(Work required):
In the entries that follow, find each line with the word "density" and copy it.

(Data for analysis):
--------
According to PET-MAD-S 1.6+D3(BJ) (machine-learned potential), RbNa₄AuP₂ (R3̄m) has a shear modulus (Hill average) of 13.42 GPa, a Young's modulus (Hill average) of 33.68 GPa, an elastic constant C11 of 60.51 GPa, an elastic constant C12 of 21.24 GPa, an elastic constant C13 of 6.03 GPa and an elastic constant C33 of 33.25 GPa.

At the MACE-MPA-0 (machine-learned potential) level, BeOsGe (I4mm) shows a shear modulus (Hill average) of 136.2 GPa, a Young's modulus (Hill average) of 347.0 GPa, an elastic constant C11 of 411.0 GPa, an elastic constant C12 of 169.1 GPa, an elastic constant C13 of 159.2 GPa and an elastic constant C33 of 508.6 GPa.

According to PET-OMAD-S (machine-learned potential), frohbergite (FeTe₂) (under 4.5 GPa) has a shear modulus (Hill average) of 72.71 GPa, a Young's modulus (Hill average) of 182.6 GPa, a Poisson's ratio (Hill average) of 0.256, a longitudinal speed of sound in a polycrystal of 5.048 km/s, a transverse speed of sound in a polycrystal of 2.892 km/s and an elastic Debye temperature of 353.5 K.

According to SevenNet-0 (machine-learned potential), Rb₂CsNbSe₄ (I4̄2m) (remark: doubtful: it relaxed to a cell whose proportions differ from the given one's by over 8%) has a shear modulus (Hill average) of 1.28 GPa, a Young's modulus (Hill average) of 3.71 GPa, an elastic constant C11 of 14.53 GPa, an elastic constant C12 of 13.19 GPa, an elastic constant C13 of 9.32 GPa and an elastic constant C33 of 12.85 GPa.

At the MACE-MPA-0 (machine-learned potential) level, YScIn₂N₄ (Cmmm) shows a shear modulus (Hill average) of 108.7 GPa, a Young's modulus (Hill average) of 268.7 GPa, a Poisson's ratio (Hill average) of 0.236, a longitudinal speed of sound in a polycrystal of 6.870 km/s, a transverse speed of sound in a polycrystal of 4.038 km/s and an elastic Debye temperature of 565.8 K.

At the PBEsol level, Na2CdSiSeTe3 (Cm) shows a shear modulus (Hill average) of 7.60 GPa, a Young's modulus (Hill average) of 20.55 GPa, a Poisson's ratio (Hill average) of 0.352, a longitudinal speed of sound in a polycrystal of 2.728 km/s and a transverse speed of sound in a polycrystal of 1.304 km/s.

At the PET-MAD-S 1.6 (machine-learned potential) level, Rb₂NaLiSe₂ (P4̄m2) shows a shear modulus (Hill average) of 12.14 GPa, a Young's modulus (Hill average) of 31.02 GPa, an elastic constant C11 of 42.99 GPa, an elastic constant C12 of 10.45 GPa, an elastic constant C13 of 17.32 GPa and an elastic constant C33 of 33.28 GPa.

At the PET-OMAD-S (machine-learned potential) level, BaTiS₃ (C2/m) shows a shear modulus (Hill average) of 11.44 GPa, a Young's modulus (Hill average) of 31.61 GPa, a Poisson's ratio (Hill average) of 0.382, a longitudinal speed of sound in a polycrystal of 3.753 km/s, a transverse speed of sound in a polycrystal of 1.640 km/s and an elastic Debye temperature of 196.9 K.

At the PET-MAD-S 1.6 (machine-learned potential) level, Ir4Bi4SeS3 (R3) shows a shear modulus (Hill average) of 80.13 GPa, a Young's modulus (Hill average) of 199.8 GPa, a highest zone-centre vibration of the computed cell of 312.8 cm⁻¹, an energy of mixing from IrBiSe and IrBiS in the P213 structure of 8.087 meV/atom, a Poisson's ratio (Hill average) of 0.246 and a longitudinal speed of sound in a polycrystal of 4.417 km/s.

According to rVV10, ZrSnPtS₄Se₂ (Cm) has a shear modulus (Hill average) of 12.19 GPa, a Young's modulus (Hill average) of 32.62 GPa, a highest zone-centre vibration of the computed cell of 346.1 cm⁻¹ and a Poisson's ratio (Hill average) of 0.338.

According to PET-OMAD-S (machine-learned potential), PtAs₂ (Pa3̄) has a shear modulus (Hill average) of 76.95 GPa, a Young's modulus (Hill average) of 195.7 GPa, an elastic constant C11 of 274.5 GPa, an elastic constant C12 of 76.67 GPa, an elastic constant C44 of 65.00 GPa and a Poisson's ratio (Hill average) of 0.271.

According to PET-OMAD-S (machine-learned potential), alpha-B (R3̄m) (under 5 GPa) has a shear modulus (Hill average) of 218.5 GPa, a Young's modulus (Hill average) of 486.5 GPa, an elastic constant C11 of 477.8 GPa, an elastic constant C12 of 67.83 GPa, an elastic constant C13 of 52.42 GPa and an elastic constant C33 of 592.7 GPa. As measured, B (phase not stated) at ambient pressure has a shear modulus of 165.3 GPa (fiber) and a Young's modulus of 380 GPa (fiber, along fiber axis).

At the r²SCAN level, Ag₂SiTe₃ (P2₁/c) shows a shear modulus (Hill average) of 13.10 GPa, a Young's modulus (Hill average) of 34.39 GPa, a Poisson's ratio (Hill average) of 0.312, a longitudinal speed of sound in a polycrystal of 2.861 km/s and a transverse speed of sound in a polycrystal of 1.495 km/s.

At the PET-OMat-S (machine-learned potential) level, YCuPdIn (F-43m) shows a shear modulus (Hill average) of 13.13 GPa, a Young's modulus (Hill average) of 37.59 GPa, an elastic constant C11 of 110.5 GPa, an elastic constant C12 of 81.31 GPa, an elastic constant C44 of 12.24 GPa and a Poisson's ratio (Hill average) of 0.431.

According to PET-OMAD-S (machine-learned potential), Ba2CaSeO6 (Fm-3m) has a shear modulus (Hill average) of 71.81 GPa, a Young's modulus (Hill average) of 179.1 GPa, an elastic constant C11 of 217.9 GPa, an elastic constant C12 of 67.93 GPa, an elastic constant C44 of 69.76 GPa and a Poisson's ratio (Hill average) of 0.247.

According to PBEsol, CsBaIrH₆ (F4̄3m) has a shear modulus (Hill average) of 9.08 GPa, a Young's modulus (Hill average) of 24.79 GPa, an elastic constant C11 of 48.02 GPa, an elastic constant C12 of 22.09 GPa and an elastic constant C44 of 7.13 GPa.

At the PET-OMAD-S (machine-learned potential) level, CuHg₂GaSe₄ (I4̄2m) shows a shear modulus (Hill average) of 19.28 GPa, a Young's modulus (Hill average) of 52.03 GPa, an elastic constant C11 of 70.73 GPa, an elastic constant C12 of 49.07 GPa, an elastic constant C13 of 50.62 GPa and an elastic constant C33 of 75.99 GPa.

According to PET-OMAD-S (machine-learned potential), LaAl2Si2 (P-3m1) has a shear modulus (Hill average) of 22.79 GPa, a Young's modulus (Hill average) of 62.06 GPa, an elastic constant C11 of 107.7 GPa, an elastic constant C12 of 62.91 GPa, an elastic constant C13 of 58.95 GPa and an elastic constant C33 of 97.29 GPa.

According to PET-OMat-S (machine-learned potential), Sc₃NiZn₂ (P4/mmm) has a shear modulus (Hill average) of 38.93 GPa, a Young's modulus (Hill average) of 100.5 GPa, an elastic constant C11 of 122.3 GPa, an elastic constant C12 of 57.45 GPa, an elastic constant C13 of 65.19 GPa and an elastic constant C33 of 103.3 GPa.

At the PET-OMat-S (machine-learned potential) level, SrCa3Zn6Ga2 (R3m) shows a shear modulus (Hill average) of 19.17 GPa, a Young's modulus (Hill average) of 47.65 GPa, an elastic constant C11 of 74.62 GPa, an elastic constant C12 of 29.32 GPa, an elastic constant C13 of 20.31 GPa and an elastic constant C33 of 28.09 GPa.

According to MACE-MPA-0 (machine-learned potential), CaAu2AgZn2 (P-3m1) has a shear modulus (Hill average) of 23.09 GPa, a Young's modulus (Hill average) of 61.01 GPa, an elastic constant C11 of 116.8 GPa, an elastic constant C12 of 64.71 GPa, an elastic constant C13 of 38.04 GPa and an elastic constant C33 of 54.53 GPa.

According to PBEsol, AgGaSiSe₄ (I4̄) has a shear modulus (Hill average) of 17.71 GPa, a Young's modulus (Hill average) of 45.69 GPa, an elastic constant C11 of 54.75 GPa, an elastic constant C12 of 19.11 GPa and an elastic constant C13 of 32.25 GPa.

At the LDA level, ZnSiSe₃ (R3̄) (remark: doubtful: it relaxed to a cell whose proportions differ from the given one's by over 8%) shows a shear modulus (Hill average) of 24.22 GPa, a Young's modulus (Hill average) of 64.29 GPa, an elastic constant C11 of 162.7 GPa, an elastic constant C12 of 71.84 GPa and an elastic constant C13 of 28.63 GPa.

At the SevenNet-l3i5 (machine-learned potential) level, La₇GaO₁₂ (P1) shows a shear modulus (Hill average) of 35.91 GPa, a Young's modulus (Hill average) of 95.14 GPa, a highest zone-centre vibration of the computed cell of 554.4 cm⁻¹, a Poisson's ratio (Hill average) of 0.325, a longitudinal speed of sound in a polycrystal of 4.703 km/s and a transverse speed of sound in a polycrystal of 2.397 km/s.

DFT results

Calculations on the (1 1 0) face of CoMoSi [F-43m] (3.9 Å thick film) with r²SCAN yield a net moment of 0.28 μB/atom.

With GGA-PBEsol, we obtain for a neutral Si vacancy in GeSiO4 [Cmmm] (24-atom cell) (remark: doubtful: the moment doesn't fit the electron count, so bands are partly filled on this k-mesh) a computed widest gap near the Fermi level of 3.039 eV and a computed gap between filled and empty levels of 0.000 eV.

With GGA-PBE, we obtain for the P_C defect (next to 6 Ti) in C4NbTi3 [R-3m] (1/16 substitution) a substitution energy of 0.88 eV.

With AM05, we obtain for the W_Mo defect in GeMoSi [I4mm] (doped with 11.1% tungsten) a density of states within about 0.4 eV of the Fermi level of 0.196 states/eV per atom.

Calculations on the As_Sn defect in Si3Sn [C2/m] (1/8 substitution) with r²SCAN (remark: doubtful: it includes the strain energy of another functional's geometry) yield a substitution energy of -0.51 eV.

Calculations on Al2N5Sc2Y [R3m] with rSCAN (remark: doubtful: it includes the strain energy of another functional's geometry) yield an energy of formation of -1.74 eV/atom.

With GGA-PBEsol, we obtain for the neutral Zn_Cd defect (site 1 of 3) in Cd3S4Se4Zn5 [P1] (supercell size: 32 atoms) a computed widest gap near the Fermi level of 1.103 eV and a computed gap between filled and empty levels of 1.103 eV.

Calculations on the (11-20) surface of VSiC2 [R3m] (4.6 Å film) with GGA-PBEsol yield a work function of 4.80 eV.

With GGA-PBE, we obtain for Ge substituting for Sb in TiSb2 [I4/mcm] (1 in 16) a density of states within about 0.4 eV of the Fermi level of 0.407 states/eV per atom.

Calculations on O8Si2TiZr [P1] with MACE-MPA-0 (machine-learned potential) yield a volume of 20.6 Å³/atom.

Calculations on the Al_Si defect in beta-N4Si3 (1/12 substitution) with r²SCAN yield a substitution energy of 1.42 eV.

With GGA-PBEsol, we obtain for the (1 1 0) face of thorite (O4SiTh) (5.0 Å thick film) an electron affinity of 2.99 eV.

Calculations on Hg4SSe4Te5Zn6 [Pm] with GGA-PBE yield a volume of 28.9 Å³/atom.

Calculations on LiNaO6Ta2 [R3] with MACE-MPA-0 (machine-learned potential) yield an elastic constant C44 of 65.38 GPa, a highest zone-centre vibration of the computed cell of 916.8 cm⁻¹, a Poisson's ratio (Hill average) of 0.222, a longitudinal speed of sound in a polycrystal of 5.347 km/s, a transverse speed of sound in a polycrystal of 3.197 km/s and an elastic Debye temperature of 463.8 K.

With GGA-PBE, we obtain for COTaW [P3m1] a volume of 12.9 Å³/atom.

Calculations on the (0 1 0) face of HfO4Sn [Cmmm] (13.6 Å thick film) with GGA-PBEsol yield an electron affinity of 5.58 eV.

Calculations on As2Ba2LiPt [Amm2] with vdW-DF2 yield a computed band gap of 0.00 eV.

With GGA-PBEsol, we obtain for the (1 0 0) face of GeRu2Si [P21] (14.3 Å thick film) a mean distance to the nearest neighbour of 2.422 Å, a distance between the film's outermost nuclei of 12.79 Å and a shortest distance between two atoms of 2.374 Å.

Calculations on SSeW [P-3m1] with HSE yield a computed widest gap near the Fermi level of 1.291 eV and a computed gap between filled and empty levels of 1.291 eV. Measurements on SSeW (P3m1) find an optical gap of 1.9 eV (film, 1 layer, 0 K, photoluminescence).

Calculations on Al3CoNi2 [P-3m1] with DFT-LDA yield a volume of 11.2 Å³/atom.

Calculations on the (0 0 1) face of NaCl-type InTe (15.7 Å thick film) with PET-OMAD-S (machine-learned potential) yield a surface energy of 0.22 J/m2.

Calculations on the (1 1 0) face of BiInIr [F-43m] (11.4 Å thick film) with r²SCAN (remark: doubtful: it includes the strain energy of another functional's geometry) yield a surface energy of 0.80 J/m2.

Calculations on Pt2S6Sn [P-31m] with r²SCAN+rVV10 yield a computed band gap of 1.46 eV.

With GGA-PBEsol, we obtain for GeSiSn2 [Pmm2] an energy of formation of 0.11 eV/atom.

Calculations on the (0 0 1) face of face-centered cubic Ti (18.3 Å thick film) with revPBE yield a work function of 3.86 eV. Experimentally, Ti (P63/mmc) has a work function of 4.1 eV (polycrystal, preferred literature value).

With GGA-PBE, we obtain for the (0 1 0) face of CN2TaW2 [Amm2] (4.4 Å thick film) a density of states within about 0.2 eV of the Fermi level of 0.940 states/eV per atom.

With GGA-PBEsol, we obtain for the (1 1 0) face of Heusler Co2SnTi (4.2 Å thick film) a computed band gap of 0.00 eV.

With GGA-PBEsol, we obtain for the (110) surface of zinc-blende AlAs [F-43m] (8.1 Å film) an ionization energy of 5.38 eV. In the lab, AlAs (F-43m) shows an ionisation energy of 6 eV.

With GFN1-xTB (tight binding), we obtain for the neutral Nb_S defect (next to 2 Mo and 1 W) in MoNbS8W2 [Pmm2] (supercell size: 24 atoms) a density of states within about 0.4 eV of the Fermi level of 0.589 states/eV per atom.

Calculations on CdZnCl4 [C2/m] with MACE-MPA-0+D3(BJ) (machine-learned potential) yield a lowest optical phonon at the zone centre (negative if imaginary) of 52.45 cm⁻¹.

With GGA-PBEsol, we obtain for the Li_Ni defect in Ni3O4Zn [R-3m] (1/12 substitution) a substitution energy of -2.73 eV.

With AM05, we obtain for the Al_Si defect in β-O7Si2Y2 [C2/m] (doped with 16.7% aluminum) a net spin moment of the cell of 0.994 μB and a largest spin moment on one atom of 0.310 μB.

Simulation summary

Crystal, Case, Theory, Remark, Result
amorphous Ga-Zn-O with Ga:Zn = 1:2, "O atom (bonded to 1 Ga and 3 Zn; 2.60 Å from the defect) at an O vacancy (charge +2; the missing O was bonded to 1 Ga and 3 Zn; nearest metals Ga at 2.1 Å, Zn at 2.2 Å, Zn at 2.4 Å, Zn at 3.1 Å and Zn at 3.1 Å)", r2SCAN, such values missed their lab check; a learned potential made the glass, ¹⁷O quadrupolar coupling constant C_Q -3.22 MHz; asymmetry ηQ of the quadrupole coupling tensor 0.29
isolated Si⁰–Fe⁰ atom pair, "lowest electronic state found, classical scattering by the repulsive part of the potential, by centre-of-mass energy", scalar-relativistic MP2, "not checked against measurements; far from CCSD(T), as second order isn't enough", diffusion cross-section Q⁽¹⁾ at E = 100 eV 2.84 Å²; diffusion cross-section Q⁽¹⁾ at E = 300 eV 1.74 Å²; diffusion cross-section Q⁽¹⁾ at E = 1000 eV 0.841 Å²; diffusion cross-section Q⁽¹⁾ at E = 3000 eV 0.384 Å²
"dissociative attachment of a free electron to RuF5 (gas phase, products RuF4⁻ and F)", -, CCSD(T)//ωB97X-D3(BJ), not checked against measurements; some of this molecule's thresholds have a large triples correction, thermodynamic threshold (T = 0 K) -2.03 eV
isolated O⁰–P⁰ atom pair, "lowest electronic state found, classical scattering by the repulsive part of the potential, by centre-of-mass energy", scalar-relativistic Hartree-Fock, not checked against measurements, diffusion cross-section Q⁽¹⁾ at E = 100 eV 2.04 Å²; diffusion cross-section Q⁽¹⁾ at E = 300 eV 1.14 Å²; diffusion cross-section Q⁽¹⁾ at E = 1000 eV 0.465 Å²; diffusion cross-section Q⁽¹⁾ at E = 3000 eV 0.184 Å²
--------
(Answer to this exercise):
With AM05, we obtain for the W_Mo defect in GeMoSi [I4mm] (doped with 11.1% tungsten) a density of states within about 0.4 eV of the Fermi level of 0.196 states/eV per atom.
With GGA-PBE, we obtain for Ge substituting for Sb in TiSb2 [I4/mcm] (1 in 16) a density of states within about 0.4 eV of the Fermi level of 0.407 states/eV per atom.
With GGA-PBE, we obtain for the (0 1 0) face of CN2TaW2 [Amm2] (4.4 Å thick film) a density of states within about 0.2 eV of the Fermi level of 0.940 states/eV per atom.
With GFN1-xTB (tight binding), we obtain for the neutral Nb_S defect (next to 2 Mo and 1 W) in MoNbS8W2 [Pmm2] (supercell size: 24 atoms) a density of states within about 0.4 eV of the Fermi level of 0.589 states/eV per atom.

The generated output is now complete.